The computer revolution

If the typewriter and the telephone transformed the office of the late-nineteenth century, the personal computer revolutionised business from the 1980s. Although government departments, universities and some large companies installed mainframe computers from the 1950s, these were designed to process large volumes of data, rather than deal with day-to-day business processes. They were huge machines, often requiring an entire room to house them, and were extremely expensive investments.

CSIRAC (Commonwealth Scientific and Industrial Research Organisation Automated Computer), 1949.
Reproduced courtesy Museums Victoria

CSIRAC was the first stored-memory computer in Australia and only the fourth built in the world. It was about half the size of a shipping container (40 square metres), and incredibly energy-hungry, but its processing power now seems tiny — only 500-1,000 hertz. An average desktop computer in 2018 processed at 2.4 billion hertz!  CSIRAC is preserved in the collection of Museums Victoria and is displayed at Scienceworks.

It was not until rival companies Apple and IBM created the personal computer that the prospect of a computer on every office desk became a possibility. With devastating speed, the role of the typist became obsolete in its turn. Office workers who had never learned to type, found themselves expected to master these machines, and new terms like ‘multiskilling’ and ‘multitasking’ entered the lexicon of the office. Within a decade, computers took over at the office and increasingly at home, as the processing power of the microchips that powered them increased with astonishing speed.
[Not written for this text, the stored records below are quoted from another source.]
Calculations on an S vacancy near the a-SiO$_2$/monolayer-MoS$_2$ interface (1.5 Å into the monolayer MoS2 from interface 2, at a site bonded to 3 Mo) with r2SCAN+rVV10 (remark: one site in one model; a nearby site is lower; the defect moves or rebonds away from this site; not converged with the cell's size; a broken-symmetry spin state; the same calculation in HSE06 missed its lab check) yield a thermodynamic charge transition level ε(0/-1) relative to the valence band maximum of monolayer MoS$_2$ of 1.47 eV.
With rev-vdW-DF2, we obtain for Mo(N(CH3)2)4 adsorbed on Mo(110) precovered with 3.4 C2H5 per nm² (1.75 nm² cell) a shortest bond from adsorbate Mo to surface Mo of 2.65 angstrom, a shortest adsorbate-to-substrate N–Mo bond distance of 2.19 angstrom, a longest Mo-N bond length in the adsorbate of 2.19 angstrom and a longest C-N bond length in the adsorbate of 1.48 angstrom.
With transition-state theory on rev-vdW-DF2//r2SCAN+rVV10, we obtain for the etch step (*Si)GeI3 + HCl(g) → *SiH + GeI3Cl(g) (HCl breaking the last Ge-Si back bond) on Si(111) with one H on each top Si atom (1.15 nm² cell) (remark: r2SCAN+rVV10 missed its lab check on barriers; a lower path may exist) a log10 of the pseudo-first-order rate constant in s⁻¹ per free site, from the gas at 1 Torr and 25 °C of -30.4, a log10 of the pseudo-first-order rate constant in s⁻¹ per free site, from the gas at 1 Torr and 250 °C of -16.1, a log10 of the pseudo-first-order rate constant in s⁻¹ per free site, from the gas at 1 Torr and 600 °C of -8.3, a log10 of the surface reaction rate constant in s⁻¹ at 25 °C, from the adsorbed state of -24.9 and a log10 of the surface reaction rate constant in s⁻¹ at 250 °C, from the adsorbed state of -9.1.
With r²SCAN, we obtain for an O atom (neighbours Ga at 1.84 Å (which has 4 O), Zn at 2.04 Å (4 O), Zn at 2.06 Å (4 O), In at 2.20 Å (6 O); 3.68 Å from the defect) at an O vacancy (charge +2; the missing O was bonded to 2 In, 1 Ga and 1 Zn; nearest metals In at 2.0 Å, Zn at 2.2 Å, Ga at 2.3 Å, In at 2.7 Å and Zn at 3.3 Å) in amorphous In-Ga-Zn oxide (In:Ga:Zn = 1:3:6) (remark: such values missed their lab check; a learned potential made the glass; includes a lasting rearrangement of the glass) an electric quadrupole coupling constant C_Q of the O-17 nucleus of -3.28 MHz and an electric field gradient asymmetry parameter of 0.53.
With r2SCAN+rVV10, we obtain for Sc-substituted wurtzite GaN (25% cation-site substitution) (stress-free, one quasi-random Ga36Sc12N48 cell, single domain) (remark: this method missed its lab check) a piezoelectric coefficient d$_{33}$ of 8.9 pm/V, a piezoelectric coefficient d$_{31}$ of -3.6 pm/V, a piezoelectric coefficient d$_{15}$ of -3.4 pm/V and an effective thin-film piezoelectric constant d33,f, clamped in plane, along c of 5.64 pm/V.
Calculations on the reaction O-H* + Zr(NMe2)4 → O-Zr(NMe2)3* + HNMe2 (Zr(NMe2)4 = tetrakis(dimethylamido)zirconium) at a full inhibitor layer of acetic acid (bound by AcOH + OH* → C2H3O2* + H2O; 4.5 per nm²), less one molecule per cell, on hydroxylated monoclinic ZrO$_2$($\bar{1}$11) with 4.5 bridging OH nm⁻² (1.33 nm² cell, gas at 10 Pa) with transition-state theory on HSE06-D3(BJ)//r2SCAN+rVV10 (remark: not checked against measurements; an unconfirmed saddle; with estimated vibrations) yield an activation energy of the reaction from the adsorbed state, from the local Arrhenius slope at 250 °C of 0.02 eV, a common logarithm of the forward reaction rate coefficient (per second, from the adsorbed state) at 250 °C of 12.9, a common logarithm of the rate coefficient for the reverse process (per second) at 250 °C of 12.0 and a log10 of the reaction probability at 250 °C of 0.0.
Calculations on the reaction O-H* + HfCp2Me2 → O-Hf(C5H5)Me2* + CpH (HfCp2Me2 = bis(cyclopentadienyl)dimethylhafnium) at a full inhibitor layer of acetylacetone (enol) (bound by Hacac + OH* → C5H7O2* + H2O; 3.3 per nm²), less one molecule per cell, on amorphous HfO2 with 6.7 OH per nm² (1.19 nm² cell, gas at 10 Pa) with transition-state theory on HSE06-D3(BJ)//r2SCAN+rVV10 (remark: not checked against measurements; from a constrained structure, not a true saddle; one patch of a glass that a learned potential made; with estimated vibrations) yield a common logarithm of the forward reaction rate coefficient (per second, from the adsorbed state) at 250 °C of -29.1.
Calculations on an O atom (bonded to 1 In and 2 Ga; 3.34 Å from the defect) at interstitial H (charge -1; as H on metal; nearest metals In at 1.7 Å, Ga at 2.3 Å, In at 3.0 Å, Ga at 3.2 Å and Ga at 3.2 Å) in non-crystalline In-Ga oxide of metal composition In:Ga = 3:1 with LAK on r2SCAN geometries (remark: such values missed their lab check; a learned potential made the glass; the structure isn't a minimum in HSE06; usually not the lowest form at this charge; includes a lasting rearrangement of the glass) yield an electric quadrupole coupling constant C_Q of the O-17 nucleus of 4.50 MHz.
Calculations on gaseous Ga(tBu)3 (name: tris(tert-butyl)gallium) with binary-encounter-Bethe (BEB) theory on Hartree-Fock orbitals with an ωB97M-V threshold (remark: not checked against measurements) yield a σ$_{ion}$ (total, electron impact, 70 eV) of 35.4 Å², a σ$_{ion}$ (total, electron impact, 100 eV) of 34.5 Å², a σ$_{ion}$ (total, electron impact, 200 eV) of 27.4 Å², a σ$_{ion}$ (total, electron impact, 500 eV) of 16.2 Å² and a σ$_{ion}$ (total, electron impact, 1000 eV) of 9.85 Å².
With DLPNO-CCSD(T)/CBS//B3LYP-D4 plus ωB97M-V/SMD solvation, we obtain for the process H$_2$O$_2$ + SiH(OH)(SiH$_3$)(SnH$_3$) → H$_2$O + Si(OH)$_2$(SiH$_3$)(SnH$_3$) in the aqueous phase (undissociated molecules at 1 mol/L in pure water, no explicit solvent) (remark: checked against only a few measurements) a reaction Gibbs energy Δ$_r$G at 25 °C of -442.1 kJ mol⁻¹.
With harmonic transition-state theory on r2SCAN+rVV10//rev-vdW-DF2, we obtain for the reaction Ta(CH3O)(NH3)* → Ta(CH3O)* + NH3* on N-terminated ε-TaN(10-11) (remark: the same calculation in rev-vdW-DF2 missed its lab check on barriers) a log₁₀ of the forward rate constant k$_f$ (s⁻¹) at 200 °C of 5.8, a log₁₀ of the forward rate constant k$_f$ (s⁻¹) at 300 °C of 7.1, a log₁₀ of the forward rate constant k$_f$ (s⁻¹) at 400 °C of 8.0 and a base-10 logarithm of the per-site reverse rate constant in s⁻¹ at 300 °C and unit coverages of 2.7.
With r2SCAN + spin-orbit coupling + Boltzmann transport with a constant mean free path, we obtain for SrHg2Sn2 [C2/m] (r2SCAN structure, axes b < c < a) (remark: not checked against measurements) an orbital MR (B ⊥ I, Bλ = 100 T nm, three-axis average) of 3.1 %, an orbital MR (B ⊥ I, Bλ = 1000 T nm, three-axis average) of 93 %, a longitudinal orbital MR (three-axis average, field × mean free path = 100 T nm) of 1.3 % and a longitudinal orbital MR (three-axis average, field × mean free path = 1000 T nm) of 26 %.
Calculations on wurtzite AlN with Ga on 8.33% of the cation sites and La on 8.33% of the cation sites (stress-free, one quasi-random Al40Ga4La4N48 cell) with r2SCAN+rVV10 (remark: this method missed its lab check) yield a thickness-mode electromechanical coupling coefficient kt² of 6.3 %.
Calculations on gaseous AsH2(NEt2) (name: (diethylamino)arsine) with CCSD(T)//ωB97X-D3(BJ) (remark: not checked against measurements; the ion is at best metastable) yield an IE_ad of 7.60 eV, an adiabatic EA of -0.59 eV and a negative-ion vertical detachment energy of 0.90 eV.
Calculations on interstitial F (F$_{i}$) in IGZO (ZnInGaO$_4$) [#160] (ordered model, charge -1, no free-carrier scattering, 1e20 defects/cm³, averaged over directions) with HSE06 (partly with r2SCAN force constants) + T-matrix and Boltzmann transport (remark: the same calculation in r2SCAN missed its lab check on dopants that give free carriers; the defect's scattering is probably a little low; the real, disordered material conducts heat much less well; probably a little high, from the phonon mesh) yield a reduction in lattice thermal conductivity at 300 K of 16 % and a defect-induced thermal resistivity at 300 K of 7.8 m K/kW.
With r²SCAN, we obtain for the fcc Cu(111) / D513 Pd2Al3(11-20) junction (listed from the bottom up, matched at 20:3 surface cells, strained by up to 1.1%, each crystal's close-packed rows turned from the last one's by 13°) (remark: this method missed its lab check; an idealized interface) a work of adhesion between the lower Cu and the upper Pd$_2$Al$_3$ of 2.47 J m-2.
Calculations on the loss of one H atom from adsorbed Ir(C$_2$H$_5$)(CO)$_3$ to the Ir(111) surface, leaving Ir(C$_2$H$_4$)(CO)$_3$* and H* with harmonic transition-state theory on r2SCAN+rVV10//rev-vdW-DF2 (remark: the same calculation in rev-vdW-DF2 missed its lab check on barriers; a ligand is bound by another atom than usual; only an estimate, as no saddle converged; further bonds break past the saddle) yield a log₁₀ of the forward rate constant k$_f$ (s⁻¹) at 200 °C of 9.6, a log₁₀ of the forward rate constant k$_f$ (s⁻¹) at 300 °C of 10.1, a log₁₀ of the forward rate constant k$_f$ (s⁻¹) at 400 °C of 10.5 and a base-10 logarithm of the per-site reverse rate constant in s⁻¹ at 300 °C and unit coverages of 6.4.
With LDA, we obtain for La-substituted wurtzite Al$_{0.75}$Sc$_{0.25}$N (16.7% cation-site substitution) ((0001) film at -3% biaxial strain, one quasi-random Al28Sc12La8N48 cell) (remark: not checked against measurements) an open-circuit LA velocity along c, v$_L$^D of 7.86 km/s.
With B2GP-PLYP-D3(BJ)//ωB97X-D3(BJ), we obtain for the gas-phase ion-pair formation e⁻ + CH2=NH → H2CN⁺ (rearranged) + H⁻ + e⁻ (parent molecule: methanimine) (remark: not checked against measurements) a reaction threshold energy from thermochemistry at 0 K of 10.47 eV.
Calculations on FeCp2 adsorbed on bare Cu(111) (coverage 1.14 per nm², intact) with r2SCAN+rVV10 (remark: this method missed its lab check) yield an E$_{ads}$ (negative for stable adsorption) of -0.80 eV.
Calculations on the gas-phase dissociative ionization e⁻ + VO(OMe) → VO⁺ + OCH3 + 2 e⁻ with CCSD(T)//ωB97X-D3(BJ) (remark: not checked against measurements; some of this molecule's thresholds have a large triples correction) yield a reaction threshold energy from thermochemistry at 0 K of 11.38 eV.
With r2SCAN with semicore states, we obtain for a Ga atom (bonded to 5 O at 1.82 to 2.18 Å) in amorphous In-Ga oxide (In:Ga = 1:5) (defect-free, quenched sample 2) (remark: such values missed their lab check; a learned potential made the glass; the sign means little, as η is near 1) a ⁷¹Ga QCC (C_Q) of -22.2 MHz.
Calculations on (10$\bar{1}$1)-oriented, silicon-terminated hexagonal MoSi$_2$ with an atomic oxygen overlayer (1.07 nm² cell) with rev-vdW-DF2 yield a work function at a coverage of 0.9 per nm² of 5.17 eV and a q$_{Bader}$ per adsorbate (average, 0.9 nm⁻²) of -1.61 e.
With transition-state theory on optB88-vdW//r2SCAN+rVV10 (no better than guessing on published processes), we obtain for the initial uptake of MoO2Cl2 after the inhibitor butanal (100 Pa; a full layer wherever it stays) on bare Mo(110) versus AlN(0001), with NH2 on three in four of the top Al atoms and NH3 on the rest (precursor at 10 Pa) (remark: r2SCAN+rVV10 missed its lab check on sticking probabilities; first steps on ideal surfaces, not a film's selectivity; the limits are for a further step that takes 1 s or no time; this approach missed its lab check on selectivity; uptake on AlN is rough; uptake on Mo(110) is rough) a lower bound on the orders of magnitude by which uptake is faster on Mo(110) than on AlN at 250 °C of -8.5, a lower bound on the orders of magnitude by which uptake is faster on Mo(110) than on AlN at 400 °C of -6.6, a lower bound on the orders of magnitude by which uptake is faster on Mo(110) than on AlN at 550 °C of -7.2, an upper bound of log_10(r_Mo(110)/r_AlN), r = uptake rate, at 250 °C of -5.6, an upper bound of log_10(r_Mo(110)/r_AlN), r = uptake rate, at 400 °C of -4.3 and an upper bound of log_10(r_Mo(110)/r_AlN), r = uptake rate, at 550 °C of -3.2.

Only the most senior executives now had the luxury of a secretary, increasingly described instead as ‘personal assistants’. Not surprisingly, almost all of these personal assistants were women too, but by the 1980s women were also working in general administrative and clerical positions in far greater numbers. Nevertheless, the replacement by machines of the army of shorthand typists employed in offices throughout the country had a profound effect, not only on the structure of the office, but on the domestic economy of thousands of households.
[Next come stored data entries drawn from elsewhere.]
Within r2SCAN+rVV10, Rb2CaMgBr6 (space group Fm-3m) is found to have a mean atoms-in-molecules (AIM) charge on Rb of 0.88 e, a mean atoms-in-molecules (AIM) charge on Ca of 1.55 e, a mean atoms-in-molecules (AIM) charge on Mg of 1.72 e and a mean atoms-in-molecules (AIM) charge on Br of -0.84 e.
Within r2SCAN+rVV10, Ba3La3MgSe8 (space group R-3m) is found to have a mean atoms-in-molecules (AIM) charge on Ba of 1.39 e, a mean atoms-in-molecules (AIM) charge on La of 1.80 e, a mean atoms-in-molecules (AIM) charge on Mg of 1.69 e and a mean atoms-in-molecules (AIM) charge on Se of -1.41 e.
tetragonal La-1111 was studied in DFT (r2SCAN), where its mean atoms-in-molecules (AIM) charge on La equals 2.01 e, its mean atoms-in-molecules (AIM) charge on Fe equals 0.52 e, its mean atoms-in-molecules (AIM) charge on As equals -1.18 e and its mean atoms-in-molecules (AIM) charge on O equals -1.35 e.
Within r2SCAN+rVV10, Zn2SnCl6 (space group C2/c) is found to have a mean atoms-in-molecules (AIM) charge on Zn of 1.18 e, a mean atoms-in-molecules (AIM) charge on Sn of 1.35 e and a mean atoms-in-molecules (AIM) charge on Cl of -0.62 e.
Within DFT (r2SCAN), Ba2Sr3Pd2 (space group C2/m) is found to have a mean atoms-in-molecules (AIM) charge on Ba of 0.79 e, a mean atoms-in-molecules (AIM) charge on Sr of 0.85 e and a mean atoms-in-molecules (AIM) charge on Pd of -2.06 e.
Within r2SCAN+rVV10, FeZr6Cl15 (space group Im-3m) is found to have a mean atoms-in-molecules (AIM) charge on Fe of -2.05 e, a mean atoms-in-molecules (AIM) charge on Zr of 2.02 e and a mean atoms-in-molecules (AIM) charge on Cl of -0.67 e.
Within r2SCAN+rVV10, Rb3Np2PuTe6 (space group P-31m) is found to have a mean atoms-in-molecules (AIM) charge on Rb of 0.78 e, a mean atoms-in-molecules (AIM) charge on Np of 1.68 e, a mean atoms-in-molecules (AIM) charge on Pu of 1.61 e and a mean atoms-in-molecules (AIM) charge on Te of -1.22 e.
Within DFT (r2SCAN), ordered PdSn0.75Si0.25 (space group Pm) is found to have a mean atoms-in-molecules (AIM) charge on Pd of -0.58 e, a mean atoms-in-molecules (AIM) charge on Sn of 0.59 e and a mean atoms-in-molecules (AIM) charge on Si of 0.58 e.
Within r2SCAN+rVV10, C19H13BrO (space group P-1) is found to have a mean atoms-in-molecules (AIM) charge on C of 0.02 e, a mean atoms-in-molecules (AIM) charge on H of 0.07 e, a mean atoms-in-molecules (AIM) charge on O of -1.19 e and a mean atoms-in-molecules (AIM) charge on Br of -0.10 e.
Within DFT (r2SCAN), Mg4RhPd (space group P4/mmm) is found to have a mean atoms-in-molecules (AIM) charge on Mg of 1.44 e, a mean atoms-in-molecules (AIM) charge on Rh of -3.03 e and a mean atoms-in-molecules (AIM) charge on Pd of -2.74 e.
Within r2SCAN+rVV10, PbAl2Se2S2 (space group Cccm) is found to have a mean atoms-in-molecules (AIM) charge on Pb of 1.15 e, a mean atoms-in-molecules (AIM) charge on Al of 2.29 e, a mean atoms-in-molecules (AIM) charge on Se of -1.38 e and a mean atoms-in-molecules (AIM) charge on S of -1.49 e.
TbPdGa2 (space group Cmcm) was studied in DFT (r2SCAN), where its mean atoms-in-molecules (AIM) charge on Tb equals 1.56 e, its mean atoms-in-molecules (AIM) charge on Pd equals -1.12 e and its mean atoms-in-molecules (AIM) charge on Ga equals -0.22 e.
NaSrVO4 (space group P2_1/c) was studied in DFT (r2SCAN), where its mean atoms-in-molecules (AIM) charge on Na equals 0.89 e, its mean atoms-in-molecules (AIM) charge on Sr equals 1.65 e, its mean atoms-in-molecules (AIM) charge on V equals 2.21 e and its mean atoms-in-molecules (AIM) charge on O equals -1.19 e.
Y5Ga2Si2 (space group Cmce) was studied in DFT (r2SCAN), where its mean atoms-in-molecules (AIM) charge on Y equals 1.52 e, its mean atoms-in-molecules (AIM) charge on Ga equals -1.88 e and its mean atoms-in-molecules (AIM) charge on Si equals -1.93 e.
Rb4La3SbS8 (space group R-3m) was studied in r2SCAN+rVV10, where its mean atoms-in-molecules (AIM) charge on Rb equals 0.80 e, its mean atoms-in-molecules (AIM) charge on La equals 1.91 e, its mean atoms-in-molecules (AIM) charge on Sb equals 1.29 e and its mean atoms-in-molecules (AIM) charge on S equals -1.28 e.
Within DFT (r2SCAN), Sc3Ga (space group Immm) is found to have a mean atoms-in-molecules (AIM) charge on Ga of -2.22 e.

In the intervening decades, between the advent of the mainframe computer and the development of more powerful but smaller processors, a range of other occupations came and went. They included occupations that employed women, like those who punched the machine-readable cards controlling different processes on mainframe computers. These key punch operators, or punch card operators, had to work with great accuracy, because a single error could interrupt an entire computer run. My early demographic work involved the use of time on a university mainframe computer and I well remember the tension of waiting to see if I had made any coding errors in the instruction sheets I gave to the key card operators. The cards were first punched, then verified, but even the tiniest error was enough to bring everything to a standstill, wasting time (and money) on the computer. As a graduate student with limited research funding, this was always a source of anxiety. But in the end key card operators came and went rather quickly, swept away by the technological revolution that computerised the entire office.